That's not true. It also has old, deprecated crypto. It still works, but it has problems, and not all installations support the same things. I am not well versed enough to regurgitate what other cryptographers here and elsewhere have said about it, but there are lots of problems.
That entirely works.Any sort of realistic crypto standard is going to have to support older systems right up to the point where any problems with those systems actually reduce security in some way. To do otherwise would be irresponsible to your users.
tl;dr: we seem to disagree on what users should want from age—confidentiality or also authentication—and that would lead not only to different design choices, but to drastically different UXs.
> ”Unfortunately, the age spec doesn’t document its threat model or the security goals it is intended to achieve ... Most importantly, the spec should define its security goals.”
I'm wondering if this feedback has been shared with age's author. To me at least is seems like a better place for this would be age's github issues instead of the author's blog.

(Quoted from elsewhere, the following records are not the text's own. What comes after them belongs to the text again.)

# The orderings of Ca2Mn2Al6Fe5HgO20 on framework F3

The nominal charges in Ca2Mn2Al6Fe5HgO20 are Ca +2, Mn +3, Al +3, Fe +2, Hg +2 and O -2. This lists ways in which its elements can be arranged on one framework, each relaxed, atoms and cell together. These energies come from a learned interatomic potential, not from DFT, and are for static structures at zero pressure.

Framework F3 was taken from state S687. In its cell of 36 atoms, Ca, Fe and Hg share sites, which gives 168 arrangements. With the shared sites taken as alike it has space group Cm, and 2 symmetry operations map the cell on itself. Symmetry leaves 168 distinct ones, and all were relaxed. In 40 the atoms left the framework as they relaxed.

The mean cell, in Å and degrees: a 5.992, b 8.576, c 9.368, α 111.3, β 109.1, γ 89.5
Its other atoms, in fractional coordinates:
Mn 0.792 0.640 0.579
Mn 0.286 0.623 0.568
Al 0.906 0.697 0.307
Al 0.206 0.033 0.916
Al 0.102 0.357 0.702
Al 0.398 0.697 0.307
Al 0.708 0.033 0.916
Al 0.606 0.358 0.702
O 0.153 0.849 0.311
O 0.008 0.791 0.534
O 0.292 0.590 0.081
O 0.656 0.531 0.310
O 0.285 0.229 0.066
O 0.063 0.519 0.643
O 0.012 0.169 0.541
O 0.242 0.898 0.012
O 0.901 0.013 0.808
O 0.910 0.375 0.813
O 0.649 0.837 0.304
O 0.527 0.792 0.534
O 0.785 0.590 0.081
O 0.158 0.556 0.315
O 0.781 0.228 0.067
O 0.586 0.523 0.648
O 0.534 0.168 0.543
O 0.771 0.896 0.012
O 0.404 0.001 0.812
O 0.403 0.362 0.800
The shared sites:
1 0.772 0.984 0.554
2 0.972 0.689 0.952
3 0.040 0.396 0.076
4 0.679 0.247 0.344
5 0.279 0.996 0.569
6 0.516 0.761 0.039
7 0.528 0.408 0.057
8 0.114 0.035 0.225

Each line gives the elements on the shared sites in that order, the space group before relaxing if it isn't P1, the number of arrangements that symmetry makes the same as this one, the relaxed volume in Å³/atom, and the energy in meV per atom above the lowest state of Ca2Mn2Al6Fe5HgO20 that the search found. These are the 100 lowest of the 168, in no order.

Ca Fe Fe Hg Fe Ca Fe Fe, ×1, 12.06, +109.8
Fe Ca Fe Ca Hg Fe Fe Fe, ×1, 11.58, +144.6
Fe Fe Fe Hg Ca Fe Fe Ca, ×1, 11.89, +86.5
Fe Hg Ca Fe Fe Fe Fe Ca, ×1, 11.80, +140.5
Fe Fe Ca Hg Fe Ca Fe Fe, ×1, 11.93, +110.2
Fe Fe Fe Fe Fe Ca Ca Hg, Cm, ×1, 12.23, +93.7, left the framework
Fe Ca Fe Fe Ca Fe Fe Hg, Cm, ×1, 11.75, +116.5
Fe Ca Fe Ca Fe Hg Fe Fe, ×1, 11.54, +146.9
Ca Fe Ca Fe Fe Fe Fe Hg, Cm, ×1, 11.90, +132.0, left the framework
Ca Fe Fe Hg Fe Fe Ca Fe, ×1, 11.99, +123.9, left the framework
Hg Ca Fe Fe Ca Fe Fe Fe, ×1, 11.53, +141.2, left the framework
Fe Fe Ca Fe Fe Fe Hg Ca, Cm, ×1, 11.80, +127.3, left the framework
Fe Ca Fe Hg Fe Fe Fe Ca, ×1, 11.68, +46.1
Fe Fe Ca Hg Fe Fe Ca Fe, ×1, 12.00, +124.5, left the framework
Ca Fe Fe Fe Hg Fe Fe Ca, ×1, 11.34, +143.4
Fe Fe Ca Fe Hg Fe Fe Ca, ×1, 11.27, +103.5, left the framework
Fe Fe Fe Ca Ca Fe Hg Fe, Cm, ×1, 11.81, +145.1
Fe Ca Fe Fe Hg Fe Ca Fe, ×1, 11.78, +134.2, left the framework
Fe Fe Hg Ca Fe Fe Ca Fe, Cm, ×1, 11.54, +137.5, left the framework
Fe Fe Fe Ca Fe Ca Fe Hg, Cm, ×1, 11.67, +67.0
Fe Fe Hg Ca Fe Ca Fe Fe, Cm, ×1, 11.68, +46.1, left the framework
Fe Fe Ca Fe Fe Hg Fe Ca, ×1, 11.74, +135.2, left the framework
Fe Fe Fe Ca Fe Fe Ca Hg, Cm, ×1, 11.88, +86.8
Hg Fe Fe Ca Fe Ca Fe Fe, ×1, 11.33, +129.9
Fe Ca Fe Ca Fe Fe Hg Fe, Cm, ×1, 11.64, +142.7
Fe Fe Hg Ca Fe Fe Fe Ca, Cm, ×1, 11.48, +120.0
Fe Ca Fe Fe Hg Fe Fe Ca, ×1, 11.23, +144.3
Ca Hg Fe Ca Fe Fe Fe Fe, ×1, 12.00, +92.5
Ca Fe Fe Fe Hg Fe Ca Fe, ×1, 12.03, +139.0, left the framework
Hg Fe Fe Ca Fe Fe Fe Ca, ×1, 11.37, +133.3
Ca Fe Fe Ca Fe Fe Hg Fe, Cm, ×1, 11.24, +125.8, left the framework
Ca Fe Fe Fe Hg Ca Fe Fe, ×1, 11.42, +121.8
Fe Fe Ca Ca Fe Fe Hg Fe, Cm, ×1, 11.56, +142.0
Fe Ca Fe Fe Fe Hg Fe Ca, ×1, 11.42, +147.2
Fe Fe Ca Fe Ca Fe Fe Hg, Cm, ×1, 12.06, +98.3, left the framework
Ca Fe Fe Fe Ca Fe Fe Hg, Cm, ×1, 11.89, +116.8, left the framework
Hg Fe Fe Fe Fe Fe Ca Ca, ×1, 11.77, +147.0
Fe Ca Fe Hg Fe Ca Fe Fe, ×1, 12.00, +64.3
Fe Fe Fe Hg Ca Fe Ca Fe, ×1, 12.48, +112.7
Fe Fe Ca Hg Fe Fe Fe Ca, ×1, 11.92, +94.8
Fe Ca Fe Fe Fe Fe Hg Ca, Cm, ×1, 11.43, +142.2
Fe Ca Fe Hg Fe Fe Ca Fe, ×1, 12.10, +101.7
Hg Fe Fe Fe Fe Ca Fe Ca, ×1, 11.74, +116.7, left the framework
Fe Fe Fe Hg Ca Ca Fe Fe, ×1, 12.16, +99.4
Ca Fe Fe Hg Fe Fe Fe Ca, ×1, 11.82, +88.0
Ca Fe Fe Ca Fe Hg Fe Fe, ×1, 11.71, +140.8
Ca Ca Fe Fe Fe Fe Fe Hg, Cm, ×1, 11.84, +129.8
Fe Fe Hg Fe Fe Ca Fe Ca, Cm, ×1, 11.39, +145.9
Fe Ca Ca Fe Fe Fe Fe Hg, Cm, ×1, 12.28, +102.3, left the framework
Fe Fe Ca Ca Fe Hg Fe Fe, ×1, 11.47, +130.7
Fe Hg Fe Ca Fe Ca Fe Fe, ×1, 11.93, +48.8, left the framework
Fe Fe Hg Ca Ca Fe Fe Fe, Cm, ×1, 11.93, +87.2, left the framework
Fe Ca Fe Ca Fe Fe Fe Hg, Cm, ×1, 11.84, +51.6, left the framework
Fe Ca Hg Ca Fe Fe Fe Fe, Cm, ×1, 11.65, +146.3
Fe Fe Fe Ca Ca Fe Fe Hg, Cm, ×1, 11.90, +72.0
Fe Fe Fe Ca Fe Ca Hg Fe, Cm, ×1, 11.56, +128.5
Hg Ca Fe Ca Fe Fe Fe Fe, ×1, 11.23, +123.6
Fe Hg Fe Ca Fe Fe Ca Fe, ×1, 11.99, +84.1, left the framework
Ca Fe Ca Fe Hg Fe Fe Fe, ×1, 11.67, +146.0
Fe Ca Ca Hg Fe Fe Fe Fe, ×1, 12.10, +85.4
Fe Fe Fe Hg Fe Fe Ca Ca, ×1, 11.81, +87.5
Hg Ca Fe Fe Fe Ca Fe Fe, ×1, 11.39, +137.4
Fe Fe Fe Ca Hg Ca Fe Fe, ×1, 11.55, +146.5
Ca Ca Fe Hg Fe Fe Fe Fe, ×1, 12.07, +93.7
Fe Fe Fe Fe Ca Ca Fe Hg, Cm, ×1, 11.68, +123.0, left the framework
Fe Fe Hg Fe Ca Fe Ca Fe, Cm, ×1, 11.62, +134.3, left the framework
Fe Fe Fe Ca Fe Hg Ca Fe, ×1, 11.78, +137.3
Fe Ca Fe Fe Fe Fe Ca Hg, Cm, ×1, 12.00, +133.0, left the framework
Fe Ca Hg Fe Fe Fe Ca Fe, Cm, ×1, 11.53, +142.2, left the framework
Fe Fe Fe Fe Ca Fe Ca Hg, Cm, ×1, 11.97, +138.1
Fe Fe Hg Fe Ca Ca Fe Fe, Cm, ×1, 12.20, +104.0, left the framework
Fe Ca Fe Fe Fe Ca Fe Hg, Cm, ×1, 11.71, +140.8
Ca Fe Hg Fe Fe Fe Fe Ca, Cm, ×1, 11.52, +134.0
Ca Fe Fe Hg Ca Fe Fe Fe, ×1, 12.26, +123.8
Hg Ca Fe Fe Fe Fe Ca Fe, ×1, 11.68, +142.2
Fe Fe Fe Hg Fe Ca Fe Ca, ×1, 11.81, +80.5
Hg Fe Fe Fe Ca Ca Fe Fe, ×1, 11.40, +135.9, left the framework
Fe Fe Fe Ca Hg Fe Ca Fe, ×1, 11.68, +137.3
Fe Fe Ca Hg Ca Fe Fe Fe, ×1, 12.17, +115.9, left the framework
Fe Fe Ca Fe Fe Fe Ca Hg, Cm, ×1, 11.45, +143.4
Fe Fe Hg Fe Ca Fe Fe Ca, Cm, ×1, 11.43, +129.1, left the framework
Fe Fe Fe Ca Fe Hg Fe Ca, ×1, 11.24, +127.5
Ca Fe Fe Fe Fe Fe Ca Hg, Cm, ×1, 11.34, +141.8
Ca Fe Ca Hg Fe Fe Fe Fe, ×1, 12.09, +125.4, left the framework
Fe Hg Fe Fe Fe Ca Fe Ca, ×1, 11.41, +146.8
Fe Ca Fe Hg Ca Fe Fe Fe, ×1, 12.12, +92.1
Fe Fe Fe Ca Hg Fe Fe Ca, ×1, 11.38, +136.4
Hg Ca Fe Fe Fe Fe Fe Ca, ×1, 11.54, +133.0
Fe Hg Fe Fe Fe Fe Ca Ca, ×1, 11.69, +129.0
Fe Fe Fe Hg Fe Ca Ca Fe, ×1, 12.11, +111.4
Fe Fe Ca Fe Fe Ca Fe Hg, Cm, ×1, 12.11, +94.5, left the framework
Fe Ca Hg Fe Fe Fe Fe Ca, Cm, ×1, 11.53, +143.6
Ca Fe Fe Fe Fe Ca Fe Hg, Cm, ×1, 12.11, +110.2, left the framework
Ca Fe Fe Ca Fe Fe Fe Hg, Cm, ×1, 11.81, +99.5
Fe Fe Ca Ca Fe Fe Fe Hg, Cm, ×1, 11.85, +89.6
Fe Hg Fe Ca Fe Fe Fe Ca, ×1, 11.63, +51.0
Hg Fe Ca Ca Fe Fe Fe Fe, ×1, 11.65, +142.3
Ca Ca Fe Fe Hg Fe Fe Fe, ×1, 11.56, +113.7
Fe Fe Fe Fe Hg Fe Ca Ca, ×1, 11.71, +140.1
Ca Fe Hg Ca Fe Fe Fe Fe, Cm, ×1, 11.47, +131.3

The 168 distinct orderings of Ca/Fe/Hg in the 36-atom cell of framework F3 lie from +46.1 to +196.7 meV/atom once relaxed. The special quasirandom structure lies at +144.3. The mean over all arrangements is +137.4. In 40 the atoms left the framework.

I have a lot of trouble understanding the issue in the comparison with JOSE. The problem with JOSE's header was that many libraries offered an API that was "validate that this is a valid token using one of these keys", but a key was just one part of the unauthenticated header. An attacker could create a token that used one of the keys with an algorithm it didn't belong to and create a token that was signed by one of the whitelisted keys in a wrong algorithm. The solution was to make sure all the libraries had the API where the user whitelisted allowed values of the entire header: "validate that this is a valid token using one of these headers (alg+key)".
I'm not sure what the corresponding version of the first issue would be in age, and then why the answer wouldn't be for age to make sure to check the entire header against a whitelist instead of considering just a subset of it.
Yes, but no such tool exists (yet) as far as I’m aware. You also need to tie the chunks together so that they cannot be rearranged, duplicated, or deleted.
You also need to be careful about what you think this tells you. For example, suppose you ran a competition where the winner is the first person to upload an encrypted+signed correct answer to a shared folder. An attacker can wait for somebody to upload the winning answer and then simply strip the real winner’s signature off and sign the encrypted blob (which they can’t decrypt) with their own private key - hurray, the attacker has now won the prize!
If you reverse the order of signing and encryption you can run into bugs like [1].
You can securely combine public key encryption and signatures by including extra metadata fields inside each layer. Or you can use a function that provides public key authenticated encryption like NaCl’s crypto_box or the mode I’ve proposed for JOSE [2].
As a user, if I have a key and an encrypted file, aside from actually decrypting the file, all I care about is ensuring that the software can confirm that the encrypted file was encrypted using the same key. Why should this be complicated?